After analyzing the different approaches to web accessibility for the visually impaired, I found that the approaches boil down to three types: screen magnifiers, screen readers, and text browsers. Each approach presents its own set of problems. Screen magnifiers tend to provide user unfriendly interfaces, i.e. size of menu is too small, screen readers are too specific, and text browsers don’t always preserve a website’s layout. However, each approach does present a viable solution. The key features I’d like to focus on are the simplification from text browsers and the enhancement from the screen magnifiers.



My proposal is a Firefox add-on that allows users to choose what they want to see and enhance it the way they want to see it. The add-on divides areas of the webpage with transparent red borders. Each of these areas can be dragged into the canvas.
In the first picture, we see an example of the divided areas of the webpage. The blank white space is the empty canvas. In the second picture, we see the user dragging a chosen section of the page and placing it into the canvas.

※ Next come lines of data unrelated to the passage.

{"compound": "KNbO3", "space_group": "Pm-3m", "method": "GGA-PBE", "volume per atom [Å3/atom]": 13, "experiment": "KNbO3 (P4mm): volume 12.98 Å³/atom (diffraction)"}
{"compound": "ordered LaAl0.5Ga0.5O3", "space_group": "P4/mmm", "system": "periodic 2/2 multilayer", "method": "MACE-MPA-0 (machine-learned potential)", "volume per atom [Å3/atom]": 12}
{"compound": "Re3Ga", "space_group": "I4/mmm", "method": "r²SCAN", "volume per atom [Å3/atom]": 15}
{"compound": "ordered Mg0.5Zn0.5SiN2", "space_group": "P3m1", "system": "periodic 2/2 multilayer", "method": "PET-MAD-S 1.6 (machine-learned potential)", "volume per atom [Å3/atom]": 11}
{"compound": "Al2Ga2PAs2Sb", "space_group": "Amm2", "system": "1 + 1 superlattice", "method": "GGA-PBE", "volume per atom [Å3/atom]": 24}
{"compound": "TaNbCN", "space_group": "Pmm2", "system": "periodic 4/4 multilayer", "method": "GGA-PBE", "volume per atom [Å3/atom]": 11}
{"compound": "AgLi2Sb", "space_group": "Fm-3m", "method": "PET-MAD-S 1.6 (machine-learned potential)", "remark": "doubtful: the cell's symmetry or starting geometry may have kept it from a lower structure", "volume per atom [Å3/atom]": 18, "experiment": "AgLi2Sb (F-43m): volume 17.83 Å³/atom (diffraction)"}
{"compound": "PbTiN2", "space_group": "Ima2", "method": "r²SCAN", "volume per atom [Å3/atom]": 16}
{"compound": "Cu2ScAlO4", "space_group": "P-3m1", "system": "periodic 1/1 multilayer", "method": "rigid-ion Morse (force field)", "volume per atom [Å3/atom]": 11}
{"compound": "Ti4Ag2LiCu", "space_group": "P4mm", "system": "periodic 1/1 multilayer", "method": "MACE-MPA-0 (machine-learned potential)", "volume per atom [Å3/atom]": 17}
{"compound": "VSnSe4", "space_group": "P2/m", "method": "PBE+D3(BJ)", "volume per atom [Å3/atom]": 22}
{"compound": "MoSiC2", "space_group": "P63mc", "method": "MACE-MPA-0 (machine-learned potential)", "volume per atom [Å3/atom]": 12}
{"compound": "AgPd", "space_group": "P3m1", "system": "periodic 4/4 multilayer", "method": "GGA-PBE", "volume per atom [Å3/atom]": 17}
{"compound": "CdHgZn2Se2Te2", "space_group": "Pm", "system": "1 + 1 superlattice", "method": "PET-OMat-S (machine-learned potential)", "volume per atom [Å3/atom]": 30}
{"compound": "CuAu-ordered Al0.5Ga0.5As", "space_group": "P-4m2", "method": "GGA-PBEsol", "volume per atom [Å3/atom]": 23}
{"compound": "Ca3Pb", "space_group": "Pm-3m", "method": "GGA-PBEsol", "volume per atom [Å3/atom]": 31}
{"compound": "ordered In0.5Al0.5P0.25As0.75", "space_group": "R3m", "method": "PET-MAD-S 1.6 (machine-learned potential)", "volume per atom [Å3/atom]": 25}
{"compound": "ordered Hg0.5Zn0.5S", "space_group": "P63mc", "method": "PET-OMat-S (machine-learned potential)", "volume per atom [Å3/atom]": 23}
{"compound": "6R-TaSe2", "method": "PBE+D3(BJ)", "volume per atom [Å3/atom]": 21, "experiment": "TaSe2 (P63/mmc): volume 21.67 Å³/atom (diffraction)"}
{"compound": "galena (PbS)", "space_group": "Fm-3m", "method": "MACE-MPA-0 (machine-learned potential)", "volume per atom [Å3/atom]": 27, "experiment": "volume 26.15 Å³/atom (diffraction)"}
{"compound": "Ga3PAsSb", "space_group": "Imm2", "method": "GGA-PBEsol", "volume per atom [Å3/atom]": 24}
{"compound": "InGaAl2N4", "space_group": "P3m1", "system": "1 + 1 superlattice", "method": "PET-OMAD-S+D3(BJ) (machine-learned potential)", "volume per atom [Å3/atom]": 12}
{"compound": "FeWSi2", "space_group": "Amm2", "method": "MACE-MPA-0 (machine-learned potential)", "volume per atom [Å3/atom]": 13}
{"compound": "Tl2AlGaSe2Te2", "space_group": "R3m", "system": "2 + 2 superlattice", "method": "LDA", "volume per atom [Å3/atom]": 29}
{"compound": "CoNiSi4", "space_group": "R-3m", "method": "MACE-MPA-0 (machine-learned potential)", "volume per atom [Å3/atom]": 13}
{"compound": "BaSrZr2O6", "space_group": "Pmma", "system": "2 + 2 superlattice", "method": "rigid-ion Morse (force field)", "volume per atom [Å3/atom]": 15}
{"compound": "rock-salt LiBr", "space_group": "Fm-3m", "method": "revPBE+D3(BJ)", "volume per atom [Å3/atom]": 19, "experiment": "volume 20.81 Å³/atom (diffraction)"}
{"compound": "ScGaInN3", "space_group": "Pc", "system": "periodic 2/2 multilayer", "method": "GGA-PBE", "remark": "doubtful: the cell isn't fully relaxed", "volume per atom [Å3/atom]": 14}
{"compound": "Cd4AsPCl2", "space_group": "Pm", "system": "1 + 1 superlattice", "method": "GGA-PBEsol", "volume per atom [Å3/atom]": 28}
{"compound": "Y4SbBi3", "space_group": "Pm-3m", "method": "PET-OMAD-S+D3(BJ) (machine-learned potential)", "volume per atom [Å3/atom]": 29}
{"compound": "Cd2ZnHgS2Se2", "space_group": "P3m1", "system": "3 + 3 superlattice", "method": "AM05", "volume per atom [Å3/atom]": 26}
{"compound": "PbCdSeTe", "space_group": "R3m", "method": "LDA", "volume per atom [Å3/atom]": 27}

In the canvas, there are four buttons. One changes the foreground colour, the other changes the background colour, and the remaining two respective buttons zoom in or zoom out of the canvas.

The motivation behind the idea was to simplify the content of a webpage to what a user would like to see. Although there are existing scripts to simplify the layout of a webpage, the end result is never consistent. This also causes a large issue when dealing with unwanted content such as sidebar adds. In the webpage optimizers I have evaluated, none of them managed to get rid of the ads.